The easing of US sanctions on Venezuelan oil was awaited by the markets, which immediately reacted by falling prices per barrel, despite the war between Israel and Hamas. After an initial drop of about 2%, December-expiring Brent crude futures fell 1.61% to $90 per barrel on Thursday, October 19. US West Texas Intermediate (WTI) crude futures for November delivery fell to $87.09 per barrel, or 1.39 percent.
The United States announced it would suspend sanctions on Venezuela’s oil and gas industry for six months after the government and opposition agreed to organize new presidential elections in this Latin American country. The United States imposed tough economic sanctions after the 2018 elections that current President Nicolas Maduro won but the UN deemed “illegitimate”.
According to international experts, the lifting of US sanctions could allow Venezuela to increase oil production by 200 thousand barrels per day.
In previous days, oil prices rose to their highest levels in two weeks following the escalation of the armed conflict in the Middle East. In addition, markets took into account information about the reduction of strategic oil reserves in the USA.
According to the Washington Department of Energy, from October 7 to October 13, commercial oil reserves in the USA fell by 4.5 million barrels.

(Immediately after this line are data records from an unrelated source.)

Simulation summary

Crystal & Space group & Case & Method & Remark & Highest optical phonon frequency at Γ [cm-1] \\
\hline
indium(I) chloride & #63 & +0.75% (001) biaxial strain & DFT-PBEsol & without LO-TO splitting & 130 \\
SnGe$_2$ & #44 & - & DFT-r2SCAN & without LO-TO splitting & 269 \\
Sr$_4$SnTe$_5$ & #139 & under uniaxial strain of -1.5% in the [001] direction & DFT-PBEsol & without LO-TO splitting & 151 \\
Zr2VMo & Fm-3m & - & AM05 & not the ground state; without LO-TO splitting & 221 \\
Sc$_4$P$_3$S & #65 & - & MACE-MPA-0 (machine-learned potential) & without LO-TO splitting & 331 \\
rubidium hydrosulfide & #63 & external pressure of 3 GPa & DFT-r2SCAN & without LO-TO splitting & 2664 \\
Ge$_3$C & #166 & - & GFN1-xTB (tight binding) & without LO-TO splitting & 547 \\
Ba$_2$CuAgGe$_6$ & #38 & - & MACE-MPA-0 (machine-learned potential) & without LO-TO splitting & 172 \\
Au2In2Sb & P-3m1 & - & DFT-HSE06 & without LO-TO splitting & 133 \\
titanium monofluoride & #166 & external pressure of 3 GPa & rVV10 & without LO-TO splitting & 527 \\
BBr3 & P63/m & at 3 GPa & PBEsol+D3 & without LO-TO splitting & 800 \\
HfSSe & #156 & external pressure of 4 GPa & r²SCAN+D3(BJ) & without LO-TO splitting & 342 \\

DFT results

At the rev-vdW-DF2 level, CH3OH on δ-Ni2Si(100), Ni-terminated, in the b < a < c axis setting shows a shortest bond from adsorbate O to surface Ni of 2.04 Å, a C-H bond length within the adsorbate of 1.10 Å, a C-O bond length within the adsorbate of 1.45 Å and a O-H bond length within the adsorbate of 0.97 Å.
According to rev-vdW-DF2, CH3OH on the (111) surface of nickel has a shortest bond from adsorbate O to surface Ni of 2.10 Å, a C-H bond length within the adsorbate of 1.10 Å, a C-O bond length within the adsorbate of 1.45 Å and a O-H bond length within the adsorbate of 0.98 Å.
According to r2SCAN+rVV10, Si(OEt)4 adsorbed on bare NiSi(010), in the setting Pnma, whose b is the shortest axis (coverage 0.44 per nm², intact) (remark: the thin slab distorts; the surface is metastable, as it has a lower form) has a shortest bond from adsorbate O to surface Ni of 2.21 Å, a shortest bond from adsorbate O to surface Si of 1.95 Å, a largest change in C-O bond length on adsorption of 0.069 Å, a largest change in Si-O bond length on adsorption of 0.057 Å and a largest change in C-C bond length on adsorption of -0.011 Å.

First-principles data

HISS run on monoclinic intermetallic Ag4In5 in C2/m finished: density of electronic states g(E) within roughly 0.4 eV on either side of the Fermi level = 0.266 states/eV per atom
HSE06 run on Pd2InSb in P-6m2 finished: density of electronic states g(E) within roughly 0.4 eV on either side of the Fermi level = 0.405 states/eV per atom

[DFT-PBEsol] Ba2TiSnO6 (P4/mmm), -1.5% biaxial strain in the (110) plane: out-of-plane strain ε_⊥ for the (110) orientation = 1.055 %
[DFT-PBEsol] SnPbGe₂ (P4̄m2, No. 115), -0.5% (110) biaxial strain: out-of-plane strain ε_⊥ for the (110) orientation = 0.498 %
[DFT-PBE] Hf2Zr2NbN5 (I4/mmm), +1% biaxial strain in the (110) plane: out-of-plane strain ε_⊥ for the (110) orientation = -0.354 %
[DFT-PBEsol] Mg₂CdZnO₄ (P4/mmm, No. 123), +1% (110) biaxial strain: out-of-plane strain ε_⊥ for the (110) orientation = -0.732 %
[DFT-PBEsol] TiVO4 (I-4m2), +0.75% biaxial strain in the (110) plane: out-of-plane strain ε_⊥ for the (110) orientation = -0.784 %
[DFT-PBEsol] Ba₂SrCaTi₄O₁₂ (I4/mmm, No. 139), -2% (110) biaxial strain: out-of-plane strain ε_⊥ for the (110) orientation = 1.276 %
[DFT-PBE] Co₃Ni₂Si₁₀ (I4/mmm, No. 139), -1.6% (110) biaxial strain: out-of-plane strain ε_⊥ for the (110) orientation = 2.007 %
[DFT-PBEsol] BaFe₂PAs (I4mm, No. 107), -1.5% (110) biaxial strain: out-of-plane strain ε_⊥ for the (110) orientation = 0.829 %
First-principles data

When Al7As4Sb3 (space group R3) (+0.8% uniaxial strain along [0001]) is calculated with mTASK, the directional harmonic mean hole mass ⟨1/m_h*⟩⁻¹ is 0.298 m_0.

We ran DFT (r2SCAN) on tetragonal ordered Ga0.5Al0.5Se (space group I4/mcm) and found that its directional harmonic mean hole mass ⟨1/m_h*⟩⁻¹ is 0.402 m_0.

We ran mBEEF on wurtzite boron phosphide and found that its directional harmonic mean hole mass ⟨1/m_h*⟩⁻¹ is 0.355 m_0.

We ran vdW-DF-C09 on tetragonal ordered Al0.8Ga0.2N (space group I-4m2) (remark: doubtful) and found that its directional harmonic mean hole mass ⟨1/m_h*⟩⁻¹ is 0.712 m_0.

We ran DFT (r2SCAN) on monoclinic ordered K2Na0.5Li0.5BP2 (space group Cm) (at 3 GPa) and found that its directional harmonic mean hole mass ⟨1/m_h*⟩⁻¹ is 1.074 m_0 and its median ħω of optical transitions is 4.711 eV.

We ran DFT-LDA on trigonal ordered Mg0.125Cd0.5Zn0.375S (space group P3m1) (+1.6% strain applied along the [0001] axis) and found that its directional harmonic mean hole mass ⟨1/m_h*⟩⁻¹ is 0.439 m_0.

When a 2D sheet of ordered HfS1.5Se0.5 is calculated with DFT (r2SCAN), the directional harmonic mean hole mass ⟨1/m_h*⟩⁻¹ is 0.243 m_0.

We ran DFT (r2SCAN) on trigonal SrNiSO6 (space group P312) (ε_biax = +1% in the (0001) plane, all other strains zero) and found that its directional harmonic mean hole mass ⟨1/m_h*⟩⁻¹ is 2.649 m_0, its E(ε) − E(0) is 2.343 meV per atom and its mean biaxial stress (tension positive) is 3.733 GPa.

When monoclinic Ge4H8N2S2 (space group C2/c) is calculated with DFT-LDA, the directional harmonic mean hole mass ⟨1/m_h*⟩⁻¹ is 2.294 m_0.

We ran DFT (r2SCAN) on tetragonal Y2SeO6 (space group I-42m) (-2% biaxial strain parallel to (110)) (remark: doubtful) and found that its directional harmonic mean hole mass ⟨1/m_h*⟩⁻¹ is 1.773 m_0.

We ran DFT (PBEsol) on orthorhombic ordered Ba0.5Sr0.5ZrO3 (space group Imm2) (-1% strain applied along the [100] axis) (remark: doubtful) and found that its directional harmonic mean hole mass ⟨1/m_h*⟩⁻¹ is 2.420 m_0.

When double perovskite strontium nickel tungstate (space group I4/m) (+2% strain applied along the [001] axis) is calculated with DFT (PBEsol) (remark: doubtful), the directional harmonic mean hole mass ⟨1/m_h*⟩⁻¹ is 0.777 m_0.

When monoclinic CuAgSc2S3Te (space group Cm) (keeping the CuAgAl2S3Te lattice) is calculated with DFT (PBEsol), the directional harmonic mean hole mass ⟨1/m_h*⟩⁻¹ is 0.731 m_0.

When trigonal MgAg2C2O6 (space group P-3) is calculated with DFT-LDA (remark: doubtful), the directional harmonic mean hole mass ⟨1/m_h*⟩⁻¹ is 2.074 m_0.

When orthorhombic Cd2MgS2Se (space group Imm2) is calculated with GLLB-SC, the directional harmonic mean hole mass ⟨1/m_h*⟩⁻¹ is 0.494 m_0.

We ran PBEsol+D4 on Cs2AuH5 (space group I4mm) (-1% biaxial strain in the (001) plane) and found that its directional harmonic mean hole mass ⟨1/m_h*⟩⁻¹ is 1.139 m_0, its E(ε) − E(0) is 0.221 meV per atom and its mean biaxial stress (tension positive) is -0.168 GPa.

[r2SCAN+rVV10] bare TiN(100), inhibitor layer of butylsilane (bound by SiH3(nBu) → SiC4H11* + ½ H2), 1.78 nm² cell, 0.6 molecules per nm²: average length of the Si–Ti bonds anchoring the molecules to the surface = 2.85 Å, mean Bader charge summed over the atoms of a molecule's largest adsorbed fragment = -0.53 e, Δμ per cell vs. the uninhibited surface (positive for positive end outward) = -0.25 e Å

Simulation summary

| crystal | space group | case | theory | remark | bulk modulus [GPa] | experiment |
|---|---|---|---|---|---|---|
| Li-Ag compound LiAg | Pm$\bar{3}$m | on the lattice of MgAg | AM05 | - | 21 | - |
| chalcopyrite silver selenogallate | - | - | PBEsol | - | 61 | bulk modulus = 59.8 GPa (chalcopyrite) |
| Na$_{2}$KSe$_{3}$ (sodium potassium selenide) | Amm2 | - | SevenNet-l3i5 (machine-learned potential) | - | 21 | - |
| AlNP$_{2}$Sb$_{2}$ | P3m1 | - | MACE-MPA-0 (machine-learned potential) | doubtful: it relaxed to a cell whose proportions differ from the given one's by over 8% | 54 | - |
| Ir$_{3}$Si (iridium silicide) | Pm$\bar{3}$m | - | PBE | - | 301 | - |
| ordered Sn$_{0.1}$Si$_{0.9}$ | I$\bar{4}$m2 | - | PET-OMAD-S (machine-learned potential) | - | 80 | - |
| Rb$_{4}$SnS$_{4}$ (rubidium tin sulfide) | P$\bar{4}$3m | - | PET-MAD-S 1.6 (machine-learned potential) | - | 17 | - |
| Sc-Au-Zn compound ScAuZn | Cmcm | - | PBEsol | - | 112 | - |
| CCrHf$_{4}$N$_{4}$ | R3m | - | SevenNet-l3i5 (machine-learned potential) | - | 233 | - |
| ordered Ta$_{0.5}$Nb$_{0.5}$Mo$_{2}$ | F$\bar{4}$3m | - | SevenNet-0 (machine-learned potential) | - | 203 | - |
| B2 rubidium iodide | - | - | PET-OMAD-S (machine-learned potential) | - | 13 | bulk modulus = 10.1 GPa (CsCl structure, high-pressure phase, equation-of-state fit extrapolated to zero pressure, high-pressure X-ray diffraction) |
| indium(II) telluride (InTe) | P6$_{3}$/mmc | - | PBE+D3(BJ) | - | 24 | InTe (I4/mcm): bulk modulus = 28.7 GPa (high-pressure diffraction) |
| boron monophosphide (BP) | P6$_{3}$/mmc | - | LDA | - | 76 | BP (F-43m): bulk modulus = 173 GPa |
| ordered Sr$_{0.5}$Ca$_{0.5}$HfO$_{3}$ | Cmmm | - | PBE | - | 155 | - |
| ordered Cd$_{0.5}$Zn$_{0.5}$In$_{2}$O$_{4}$ | F$\bar{4}$3m | - | PBEsol | - | 145 | - |
| Ni | Fm-3m | - | PBEsol | - | 229 | bulk modulus = 190 GPa (fcc) |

Simulation summary

| formula | space group | method | result |
|---|---|---|---|
| rhombohedral Cs₂Mn₂V₂O₉ | R-3m | r²SCAN+U | calculated density 3.95 g/cm3; energy relative to the most stable decomposition products 74 meV per atom |
| orthorhombic BaAgCuO₄ | Amm2 | r²SCAN+rVV10 | calculated density 5.51 g/cm3; energy relative to the most stable decomposition products 58 meV per atom; atomisation energy per atom 4.23 eV per atom |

This significantly exceeded traders’ expectations, says S&P Global Commodity Insights, according to which “the decline is expected to be no more than 30,000 barrels.”
During the trading week ending October 13, oil inventories at the Cushing Terminal, the main delivery point for NYMEX-listed crude oil, fell by 758,000 barrels.
US gasoline inventories fell by 2.4 million barrels, and inventories of other petroleum products fell by 3.2 million barrels. Analysts had forecasted gasoline inventories to decline by 800,000 barrels and derivatives inventories by 900,000 barrels.